Add the beaten egg a little at a time and mix well. Add the milk and vanilla. Combine thoroughly.
Divide the sifted dry ingredients into two portions and gently cut into the batter one portion at a time with a spatula.
Cling wrap the dough tightly and chill in the refrigerator for about 30 minutes.
Lightly dust the dough with flour, sandwich between two sheets of plastic wrap, and roll out to about 8 mm thick. Cut out the donuts with a flour-dusted cutter. Use a toothpick or skewer to drag a line around the center to attain the same shape as Mister Donut's.
If you don't have a donut cutter, you can use a circular container. If the dough becomes soggy, chill it while working with it.
Heat the oil to 160~170℃ and gently put the donuts into the oil with the lined side down. When the bottom becomes golden brown, flip the donuts over.

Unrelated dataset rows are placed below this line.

Y4SSe5 in C2/m, #12 by EV93 -> theoretical Eg^dir 0.668 eV
Pb3Ag2 in P63/mmc, #194 by GAM -> density of electronic states g(E) within roughly 0.2 eV on either side of the Fermi level 0.460 states/eV per atom
delafossite LaCuO2 in R-3m, -1.5% biaxial strain in the (11-20) plane by HSE -> c 16.78 Å, ρ 5.476 g/cm3, nearest-neighbor distance averaged over all atoms 1.948 Å, shortest Cu–neighbor distance in the first coordination shell 1.793 Å, maximum distance from Cu to its first-shell neighbors 1.793 Å, (11-20) out-of-plane strain 1.327 %; vs observed: unstrained LaCuO2 (R-3m): a = 3.83, c = 17.1 Å (diffraction)
ScAl3O6 in R-3, #148 by GGA-PBEsol -> average volume per atom 9.7 Å³ per atom
Cu5Ni2 in C2/c, #15 by EAM (force field) (remark: without LO-TO splitting) -> ω_max(Γ) 280 1/cm
SnNb2Ca2Ge in Cmcm, #63 by SCAN+rVV10 -> density of electronic states g(E) within roughly 0.4 eV on either side of the Fermi level 0.600 states/eV per atom
AgCa4O5 in I4/m, #87 by SCAN+rVV10 -> density of electronic states g(E) within roughly 0.2 eV on either side of the Fermi level 0.485 states/eV per atom
MnH2 in I4/mmm, #139, at 15 GPa by GGA-PBEsol (remark: not the ground state) -> change in cell volume -13.09 %
GaNiW in Cmmm, #65, on the lattice of WNiAl by LDA -> theoretical band gap 0.00 eV
SnMgAg2STe3 in Cc, #9 by GGA-PBEsol (remark: without LO-TO splitting) -> ω_max(Γ) 329 1/cm
AlNiFeTi in F-43m, #216 by PET-OMat-S (machine-learned potential) -> isotropic shear modulus μ (Hill approximation) 58.53 GPa, Young's modulus (Voigt–Reuss–Hill average) 157.2 GPa, c11 199.9 GPa, c12 150.8 GPa, c44 103.3 GPa, ν_VRH 0.343
C6H8O4 in P1, #1, at 4 GPa by rVV10 (remark: doubtful) -> directionally averaged hole effective mass (harmonic mean) 4.157 m₀
Ni2Co3 in P4/mmm, #123 by HSE -> net magnetization 1.42 μ_B/atom; vs observed: Co0.6Ni0.4 (alloy, Fm-3m): saturation moment per atom = 1.33 μB
NS2 in P-1, at 4.5 GPa by HSE06+D3 -> compression modulus 51 GPa
TaLaSn2O6 in R-3, #148 by MS2 (remark: doubtful: it includes the strain energy of another functional's geometry) -> enthalpy of formation -2.29 eV per atom
Ge3Si4C3 in Cm by r²SCAN -> shortest Ge–neighbor distance in the first coordination shell 1.998 Å, maximum distance from Ge to its first-shell neighbors 2.374 Å
C6H4BrNO in P21 by r2SCAN+D4 (remark: doubtful) -> me* 3.84 m₀
Cu3Ti in Pm-3m, #221 by GGA-PBEsol -> density of electronic states g(E) within roughly 0.2 eV on either side of the Fermi level 1.456 states/eV per atom, mean Fermi velocity ⟨vF⟩ 2.242 10⁵ m/s, spin polarization near the Fermi level 25.82 %, isotropic shear modulus μ (Hill approximation) 36.72 GPa, Young's modulus (Voigt–Reuss–Hill average) 101.6 GPa, c12 136.3 GPa
VSTe in R-3m, #166 by HSE -> net magnetization 0.44 μ_B/atom
BaFeRhO6 in P312, at 1.5 GPa by GGA-PBEsol (remark: doubtful) -> net magnetization 0.12 μ_B/atom
Mn3HgSe3Te in P3m1, #156, spins ferromagnetic by r2SCAN+rVV10 -> highest spin moment of any atom 4.556 Bohr magnetons
Al4GaInSb4P2 in Cm, #8 by r²SCAN -> enthalpy of formation -0.30 eV per atom
Fe2Co in P-3m1, +2.4% biaxial strain in the (0001) plane, other dimensions held by r²SCAN -> net magnetization 2.48 μ_B/atom
InPd2Hf in P4/mmm, #123 by OFR2 -> theoretical band gap 0.00 eV; vs observed: InPd2Hf (Heusler, Fm-3m): band gap = 0 eV (a metal, no gap)
LaSiNbO6 in P-31c, #163 by SevenNet-l3i5 (machine-learned potential) -> lowest Γ-point phonon frequency excluding acoustic modes (imaginary reported as negative) 80.63 1/cm
InV2N in R3m, #160 by PET-OMAD-S (machine-learned potential) (remark: without LO-TO splitting) -> ω_max(Γ) 617 1/cm
PtSnS2Te2 in Imm2, #44 by PET-OMAD-S (machine-learned potential) -> lowest Γ-point phonon frequency excluding acoustic modes (imaginary reported as negative) 49.91 1/cm
InB3NP3 in Pm, #6, at 6 GPa by GGA-PBEsol -> density of electronic states g(E) within roughly 0.2 eV on either side of the Fermi level 0.196 states/eV per atom
Sr2PbB3P3O15 in C2 by PET-OMat-S (machine-learned potential) -> average volume per atom 12.1 Å³ per atom
W2VS6 in Cm, #8, on the lattice of TaW2S6 by rev-vdW-DF2 (remark: doubtful: the average over energy may be far from the value at the Fermi level itself, and can even change the other way) -> density of electronic states g(E) within roughly 0.2 eV on either side of the Fermi level 0.364 states/eV per atom
Pb3BaO4 in P-62c, #190 by r²SCAN -> ρ 8.140 g/cm3, nearest-neighbor distance averaged over all atoms 2.282 Å, lattice parameter along the a axis 7.883 Å, c 6.239 Å, mean Pb-site bond distance (CN = 3) 2.197 Å
Pd9MnV2 in P4/mmm, #123 by PET-OMat-S (machine-learned potential) -> lowest Γ-point phonon frequency excluding acoustic modes (imaginary reported as negative) 75.72 1/cm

Be sure not to let the oil get too hot or the line you drew earlier won't crack open.
When the donuts are a nice golden brown, put onto a rack to cool. Ball up the remaining dough from the donut holes and fry those as well.
Make the icing. Mix together the water and powdered sugar well. Roll the round donuts in the icing while still hot, then let cool.
Melt the chocolate in a double boiler or microwave. Spoon onto the donuts and let cool.
The more sugar you use, the easier it browns, so be careful.
If they're too hard, try adjusting the amount of ingredients, mixing method (don't over-mix!), dough thickness, oil temperature, and the frying time.
Adjust the amount of icing to taste. If you spoon some of the icing around the surface of the ringed donuts, then roll the donut holes around in the remaining icing, you shouldn't have leftovers.
Story Behind this Recipe
I love Mister Donut's old fashioned donuts and the egg donuts from bakeries. I can't get enough of the crispy texture. Experimenting with bread flour and adjusting the amount of butter was kind of a pain, but makes donuts that will be gone in a flash. I prefer making them with the cake flour.
Don't let the oil get too hot. Don't make the dough too thick. If you fry for it too long, they will dry out.
Coating the donuts with the icing makes them deliciously crispy.